Every entry should be copied exactly, with nothing added or dropped.
═══ EXERCISE INPUTS
Relaxed structures: AgF2H

Shear strain was applied to AgF2H between [1-100] and [0001]. The strain is the decrease of the right angle between them, in hundredths of a radian. Indices refer to the conventional cell of the ordered crystal (P63/mmc). Only the atoms relaxed in the strained cells.

AgF2H (P63/mmc), relaxed in r2SCAN+D3(BJ) (our DFT code):
{"group": "P6_3/mmc", "cell": {"a": 3.668, "c": 9.447}, "sites": [["Ag", "2a", 0, 0, 0], ["F", "4f", "1/3", "2/3", 0.13], ["H", "2c", "1/3", "2/3", 0.25]]}

AgF2H (P63/mmc), +1.5% shear strain between [1-100] and [0001], relaxed in r2SCAN (our DFT code):
{"group": "C2/m", "cell": {"a": 6.432, "b": 3.713, "c": 9.366, "beta": 90.86}, "sites": [["Ag", "2a", 0, 0, 0], ["Ag", "2c", 0, 0, 0.5], ["F", "4i", 0.1646, 0.5, 0.3712], ["F", "4i", 0.1687, 0.5, 0.1288], ["H", "4i", 0.1667, 0.5, 0.25]]}

AgF2H (P63/mmc), +1.5% shear strain between [1-100] and [0001], relaxed in PBEsol (our DFT code):
{"group": "C2/m", "cell": {"a": 6.449, "b": 3.723, "c": 9.285, "beta": 90.86}, "sites": [["Ag", "2a", 0, 0, 0], ["Ag", "2c", 0, 0, 0.5], ["F", "4i", 0.1654, 0.5, 0.3731], ["F", "4i", 0.168, 0.5, 0.1269], ["H", "4i", 0.1667, 0.5, 0.25]]}

AgF2H (P63/mmc), +1.5% shear strain between [1-100] and [0001], relaxed in r2SCAN+D3(BJ) (our DFT code):
{"group": "C2/m", "cell": {"a": 6.354, "b": 3.668, "c": 9.443, "beta": 90.86}, "sites": [["Ag", "2a", 0, 0, 0], ["Ag", "2c", 0, 0, 0.5], ["F", "4i", 0.1641, 0.5, 0.37], ["F", "4i", 0.1692, 0.5, 0.13], ["H", "4i", 0.1666, 0.5, 0.25]]}

AgF2H (P63/mmc), +1.5% shear strain between [1-100] and [0001], relaxed in rev-vdW-DF2 (CP2K):
{"group": "C2/m", "cell": {"a": 6.603, "b": 3.812, "c": 9.248, "beta": 90.86}, "sites": [["Ag", "2a", 0, 0, 0], ["Ag", "2c", 0, 0, 0.5], ["F", "4i", 0.1652, 0.5, 0.3748], ["F", "4i", 0.1667, 0.5, 0.1252], ["H", "4i", 0.1659, 0.5, 0.25]]}

AgF2H (P63/mmc), +3% shear strain between [1-100] and [0001], relaxed in r2SCAN (our DFT code):
{"group": "C2/m", "cell": {"a": 6.432, "b": 3.713, "c": 9.367, "beta": 91.72}, "sites": [["Ag", "2a", 0, 0, 0], ["Ag", "2c", 0, 0, 0.5], ["F", "4i", 0.1622, 0.5, 0.3711], ["F", "4i", 0.171, 0.5, 0.1289], ["H", "4i", 0.1666, 0.5, 0.25]]}

AgF2H (P63/mmc), +3% shear strain between [1-100] and [0001], relaxed in PBEsol (our DFT code):
{"group": "C2/m", "cell": {"a": 6.45, "b": 3.723, "c": 9.285, "beta": 91.72}, "sites": [["Ag", "2a", 0, 0, 0], ["Ag", "2c", 0, 0, 0.5], ["F", "4i", 0.1641, 0.5, 0.373], ["F", "4i", 0.1693, 0.5, 0.127], ["H", "4i", 0.1667, 0.5, 0.25]]}

AgF2H (P63/mmc), +3% shear strain between [1-100] and [0001], relaxed in r2SCAN+D3(BJ) (our DFT code):
{"group": "C2/m", "cell": {"a": 6.355, "b": 3.668, "c": 9.444, "beta": 91.72}, "sites": [["Ag", "2a", 0, 0, 0], ["Ag", "2c", 0, 0, 0.5], ["F", "4i", 0.1615, 0.5, 0.3699], ["F", "4i", 0.1717, 0.5, 0.1301], ["H", "4i", 0.1666, 0.5, 0.25]]}

AgF2H (P63/mmc), +3% shear strain between [1-100] and [0001], relaxed in rev-vdW-DF2 (CP2K):
{"group": "C2/m", "cell": {"a": 6.604, "b": 3.812, "c": 9.249, "beta": 91.72}, "sites": [["Ag", "2a", 0, 0, 0], ["Ag", "2c", 0, 0, 0.5], ["F", "4i", 0.1631, 0.5, 0.3746], ["F", "4i", 0.1671, 0.5, 0.125], ["H", "4i", 0.165, 0.5, 0.2498]]}

AgF2H (P63/mmc), +4.5% shear strain between [1-100] and [0001], relaxed in r2SCAN (our DFT code) (doubtful: two programs disagree under PBEsol):
{"group": "C2/m", "cell": {"a": 6.433, "b": 3.713, "c": 9.368, "beta": 92.58}, "sites": [["Ag", "2a", 0, 0, 0], ["Ag", "2c", 0, 0, 0.5], ["F", "4i", 0.16, 0.5, 0.3709], ["F", "4i", 0.1731, 0.5, 0.1291], ["H", "4i", 0.1665, 0.5, 0.25]]}

AgF2H (P63/mmc), +4.5% shear strain between [1-100] and [0001], relaxed in PBEsol (our DFT code) (doubtful: two programs disagree under PBEsol):
{"group": "C2/m", "cell": {"a": 6.451, "b": 3.723, "c": 9.287, "beta": 92.58}, "sites": [["Ag", "2a", 0, 0, 0], ["Ag", "2c", 0, 0, 0.5], ["F", "4i", 0.1628, 0.5, 0.3729], ["F", "4i", 0.1707, 0.5, 0.1271], ["H", "4i", 0.1667, 0.5, 0.25]]}

AgF2H (P63/mmc), +4.5% shear strain between [1-100] and [0001], relaxed in r2SCAN+D3(BJ) (our DFT code):
{"group": "C2/m", "cell": {"a": 6.356, "b": 3.668, "c": 9.446, "beta": 92.58}, "sites": [["Ag", "2a", 0, 0, 0], ["Ag", "2c", 0, 0, 0.5], ["F", "4i", 0.159, 0.5, 0.3697], ["F", "4i", 0.1741, 0.5, 0.1303], ["H", "4i", 0.1665, 0.5, 0.25]]}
══════
● RESULT OF THE EXERCISE
Relaxed structures: AgF2H

Shear strain was applied to AgF2H between [1-100] and [0001]. The strain is the decrease of the right angle between them, in hundredths of a radian. Indices refer to the conventional cell of the ordered crystal (P63/mmc). Only the atoms relaxed in the strained cells.

AgF2H (P63/mmc), relaxed in r2SCAN+D3(BJ) (our DFT code):
{"group": "P6_3/mmc", "cell": {"a": 3.668, "c": 9.447}, "sites": [["Ag", "2a", 0, 0, 0], ["F", "4f", "1/3", "2/3", 0.13], ["H", "2c", "1/3", "2/3", 0.25]]}

AgF2H (P63/mmc), +1.5% shear strain between [1-100] and [0001], relaxed in r2SCAN (our DFT code):
{"group": "C2/m", "cell": {"a": 6.432, "b": 3.713, "c": 9.366, "beta": 90.86}, "sites": [["Ag", "2a", 0, 0, 0], ["Ag", "2c", 0, 0, 0.5], ["F", "4i", 0.1646, 0.5, 0.3712], ["F", "4i", 0.1687, 0.5, 0.1288], ["H", "4i", 0.1667, 0.5, 0.25]]}

AgF2H (P63/mmc), +1.5% shear strain between [1-100] and [0001], relaxed in PBEsol (our DFT code):
{"group": "C2/m", "cell": {"a": 6.449, "b": 3.723, "c": 9.285, "beta": 90.86}, "sites": [["Ag", "2a", 0, 0, 0], ["Ag", "2c", 0, 0, 0.5], ["F", "4i", 0.1654, 0.5, 0.3731], ["F", "4i", 0.168, 0.5, 0.1269], ["H", "4i", 0.1667, 0.5, 0.25]]}

AgF2H (P63/mmc), +1.5% shear strain between [1-100] and [0001], relaxed in r2SCAN+D3(BJ) (our DFT code):
{"group": "C2/m", "cell": {"a": 6.354, "b": 3.668, "c": 9.443, "beta": 90.86}, "sites": [["Ag", "2a", 0, 0, 0], ["Ag", "2c", 0, 0, 0.5], ["F", "4i", 0.1641, 0.5, 0.37], ["F", "4i", 0.1692, 0.5, 0.13], ["H", "4i", 0.1666, 0.5, 0.25]]}

AgF2H (P63/mmc), +1.5% shear strain between [1-100] and [0001], relaxed in rev-vdW-DF2 (CP2K):
{"group": "C2/m", "cell": {"a": 6.603, "b": 3.812, "c": 9.248, "beta": 90.86}, "sites": [["Ag", "2a", 0, 0, 0], ["Ag", "2c", 0, 0, 0.5], ["F", "4i", 0.1652, 0.5, 0.3748], ["F", "4i", 0.1667, 0.5, 0.1252], ["H", "4i", 0.1659, 0.5, 0.25]]}

AgF2H (P63/mmc), +3% shear strain between [1-100] and [0001], relaxed in r2SCAN (our DFT code):
{"group": "C2/m", "cell": {"a": 6.432, "b": 3.713, "c": 9.367, "beta": 91.72}, "sites": [["Ag", "2a", 0, 0, 0], ["Ag", "2c", 0, 0, 0.5], ["F", "4i", 0.1622, 0.5, 0.3711], ["F", "4i", 0.171, 0.5, 0.1289], ["H", "4i", 0.1666, 0.5, 0.25]]}

AgF2H (P63/mmc), +3% shear strain between [1-100] and [0001], relaxed in PBEsol (our DFT code):
{"group": "C2/m", "cell": {"a": 6.45, "b": 3.723, "c": 9.285, "beta": 91.72}, "sites": [["Ag", "2a", 0, 0, 0], ["Ag", "2c", 0, 0, 0.5], ["F", "4i", 0.1641, 0.5, 0.373], ["F", "4i", 0.1693, 0.5, 0.127], ["H", "4i", 0.1667, 0.5, 0.25]]}

AgF2H (P63/mmc), +3% shear strain between [1-100] and [0001], relaxed in r2SCAN+D3(BJ) (our DFT code):
{"group": "C2/m", "cell": {"a": 6.355, "b": 3.668, "c": 9.444, "beta": 91.72}, "sites": [["Ag", "2a", 0, 0, 0], ["Ag", "2c", 0, 0, 0.5], ["F", "4i", 0.1615, 0.5, 0.3699], ["F", "4i", 0.1717, 0.5, 0.1301], ["H", "4i", 0.1666, 0.5, 0.25]]}

AgF2H (P63/mmc), +3% shear strain between [1-100] and [0001], relaxed in rev-vdW-DF2 (CP2K):
{"group": "C2/m", "cell": {"a": 6.604, "b": 3.812, "c": 9.249, "beta": 91.72}, "sites": [["Ag", "2a", 0, 0, 0], ["Ag", "2c", 0, 0, 0.5], ["F", "4i", 0.1631, 0.5, 0.3746], ["F", "4i", 0.1671, 0.5, 0.125], ["H", "4i", 0.165, 0.5, 0.2498]]}

AgF2H (P63/mmc), +4.5% shear strain between [1-100] and [0001], relaxed in r2SCAN (our DFT code) (doubtful: two programs disagree under PBEsol):
{"group": "C2/m", "cell": {"a": 6.433, "b": 3.713, "c": 9.368, "beta": 92.58}, "sites": [["Ag", "2a", 0, 0, 0], ["Ag", "2c", 0, 0, 0.5], ["F", "4i", 0.16, 0.5, 0.3709], ["F", "4i", 0.1731, 0.5, 0.1291], ["H", "4i", 0.1665, 0.5, 0.25]]}

AgF2H (P63/mmc), +4.5% shear strain between [1-100] and [0001], relaxed in PBEsol (our DFT code) (doubtful: two programs disagree under PBEsol):
{"group": "C2/m", "cell": {"a": 6.451, "b": 3.723, "c": 9.287, "beta": 92.58}, "sites": [["Ag", "2a", 0, 0, 0], ["Ag", "2c", 0, 0, 0.5], ["F", "4i", 0.1628, 0.5, 0.3729], ["F", "4i", 0.1707, 0.5, 0.1271], ["H", "4i", 0.1667, 0.5, 0.25]]}

AgF2H (P63/mmc), +4.5% shear strain between [1-100] and [0001], relaxed in r2SCAN+D3(BJ) (our DFT code):
{"group": "C2/m", "cell": {"a": 6.356, "b": 3.668, "c": 9.446, "beta": 92.58}, "sites": [["Ag", "2a", 0, 0, 0], ["Ag", "2c", 0, 0, 0.5], ["F", "4i", 0.159, 0.5, 0.3697], ["F", "4i", 0.1741, 0.5, 0.1303], ["H", "4i", 0.1665, 0.5, 0.25]]}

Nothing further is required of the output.